The Truth About Cross-Cultural Relationships

So far I've found basically all Ukrainians unusually pleasant. Until tonight. Alex's friend Nastya (Since I already know a Nastya, let's call her Anastacia, her full name.) has been dyinngg to meet me and calls almost every day trying to set something up. Finally, today, we decided to go over to her place for a little Cognac-infused get together. By the time we got there everyone was drunk and Nastya was very nice to me. She's a professional plane-jumper-outer-person and showed me her medals and a poster of herself. She also said nice things about me to Alex. I stumbled in conversation with the other people there and one guy in particular creeped me out. I think he was on drugs and he kept asking me political questions in a hybrid bad English and way-too-fast Russian. His first question: Do you like Ukraine? I answered yes and he grilled me about how I could possibly like it here when the president blah blah blah. It was very uncomfortable. Anyway, as the night went on there was a lot of arguing going on at the table and I sensed I had something to do with it because Sargay kept telling me that "it's ok". Well... apparently sweet like Anastacia suddenly decided that she hates America and hates Americans and couldn't understand why Sasha would be with one.

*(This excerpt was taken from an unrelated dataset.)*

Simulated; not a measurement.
{"formula": "La2AgAl7", "space_group": "P4mm", "property": "electric field gradients and quadrupole couplings", "method": {"name": "r²SCAN", "program": "dft", "known_error": "In our tests on 74 crystals, 83 quadrupole couplings of various elements lay typically 10% from the measured ones, and within 25% four times in five, though small ones can be far off."}, "notes": ["The gradients are for atoms at rest. Vzz is the tensor's principal value of largest size. A coupling is the size of eQVzz/h, for the isotope's tabulated quadrupole moment Q (Stone, IAEA, INDC(NDS)-0833, 2021). A site's number counts its element's sites in the structure's order."], "caution": "Some of these results are doubtful; see the notes after them.", "values": {"sites": {"La1": {"Vzz_1e21_V_per_m2": 3.92, "asymmetry": 0.0, "isotope": "139La", "quadrupole_coupling_size_MHz": 19.5, "highest_NQR_line_MHz": 4.18}, "La2": {"Vzz_1e21_V_per_m2": 5.89, "asymmetry": 0.0, "isotope": "139La", "quadrupole_coupling_size_MHz": 29.3, "highest_NQR_line_MHz": 6.29}, "Ag": {"Vzz_1e21_V_per_m2": -0.8, "asymmetry": 0.0}, "Al1": {"Vzz_1e21_V_per_m2": -0.25, "asymmetry": 0.0, "Vzz_axis": "along c (towards a neighbouring Ag)", "isotope": "27Al", "quadrupole_coupling_size_MHz": 0.872, "highest_NQR_line_MHz": 0.261}, "Al2": {"Vzz_1e21_V_per_m2": -0.17, "asymmetry": 0.0, "Vzz_axis": "along c (towards a neighbouring Al)", "isotope": "27Al", "quadrupole_coupling_size_MHz": 0.602, "highest_NQR_line_MHz": 0.181}, "Al3": {"Vzz_1e21_V_per_m2": -0.24, "asymmetry": 0.0, "Vzz_axis": "along c (towards a neighbouring Al)", "isotope": "27Al", "quadrupole_coupling_size_MHz": 0.848, "highest_NQR_line_MHz": 0.254}, "Al4": {"Vzz_1e21_V_per_m2": -2.03, "asymmetry": 0.04, "Vzz_axis": "along c", "isotope": "27Al", "quadrupole_coupling_size_MHz": 7.19, "highest_NQR_line_MHz": 2.16}, "Al5": {"Vzz_1e21_V_per_m2": -1.67, "asymmetry": 0.6, "Vzz_axis": "along c", "isotope": "27Al", "quadrupole_coupling_size_MHz": 5.91, "highest_NQR_line_MHz": 1.67}}}, "structure": {"cell": {"a": 4.36, "c": 11.12}, "sites": [["La", "1a", 0, 0, 0], ["La", "1b", 0.5, 0.5, 0.4911], ["Ag", "1a", 0, 0, 0.619], ["Al", "1a", 0, 0, 0.3905], ["Al", "1b", 0.5, 0.5, 0.1156], ["Al", "1b", 0.5, 0.5, 0.886], ["Al", "2c", 0.5, 0, 0.2506], ["Al", "2c", 0.5, 0, 0.7475]], "relaxed_in": "r²SCAN", "starting_structure": "a guess, made by putting other elements into another crystal's structure, and relaxing or resizing it with learned potentials"}, "ground_state": {"method": "r²SCAN", "program": "dft", "energy_above_hull_meV_per_atom": 0, "magnetic_order": "none"}, "notes_on_the_results": {"notes": ["At Al1, a coarser mesh of k-points changes the gradient by 9%.", "At Al2, a coarser mesh of k-points changes the gradient by 6%.", "At Al3, a coarser mesh of k-points changes the gradient by 6%.", "By Löwdin's projections, Al1's p orbital along the axis of Vzz holds 0.83 electrons, and the two across it 0.76 each on average; Al4's p orbital along the axis of Vzz holds 0.81 electrons, and the two across it 0.67 each on average; Al5's p orbital along the axis of Vzz holds 0.87 electrons, and the two across it 0.72 each on average. These counts move charge from anions to cations, so they compare only between sites with like neighbours, and to about 0.03 electron. In our tests an imbalance of under 0.2 electron followed the gradient poorly.", "At La1, La2 and Ag, a coarser mesh of k-points may change the gradient by up to a quarter, or by 0.04 × 10²¹ V/m² where it is small."]}, "run_times": {"this_property": ["r²SCAN single point with electric field gradients (10 atoms, 1,960 k-points): 15 s on 16 vCPUs (AMD EPYC).", "r²SCAN single point with electric field gradients (10 atoms, 864 k-points): 24 s on 4 vCPUs (AMD EPYC).", "r²SCAN single point (10 atoms, 384 k-points): 21 s on 4 vCPUs (AMD EPYC).", "Together these used 7.0 vCPU-minutes."]}}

Everyone stood to defend me, and by the end of the night she was very apologetic about the outburst, but it brought out a good point that I avoid thinking about: A lot of people are NEVER going to accept Alex and me being together. On the outside, they might, but deep down a lot of people, in America and in Ukraine, are going to have a problem with it. I witnessed it in America and of course it works the other way. Americans aren't exactly loved across the world, even post-election... and I know a lot of people here question why he didn't settle down with a nice Ukrainian girl.

It depresses me. Alex is a good person. I like to think of myself as a good person. We're in love. Shouldn't that be enough for EVERYONE ELSE? Or maybe I shouldn't care, but as much as I try to forget it... it still bothers me quite a bit.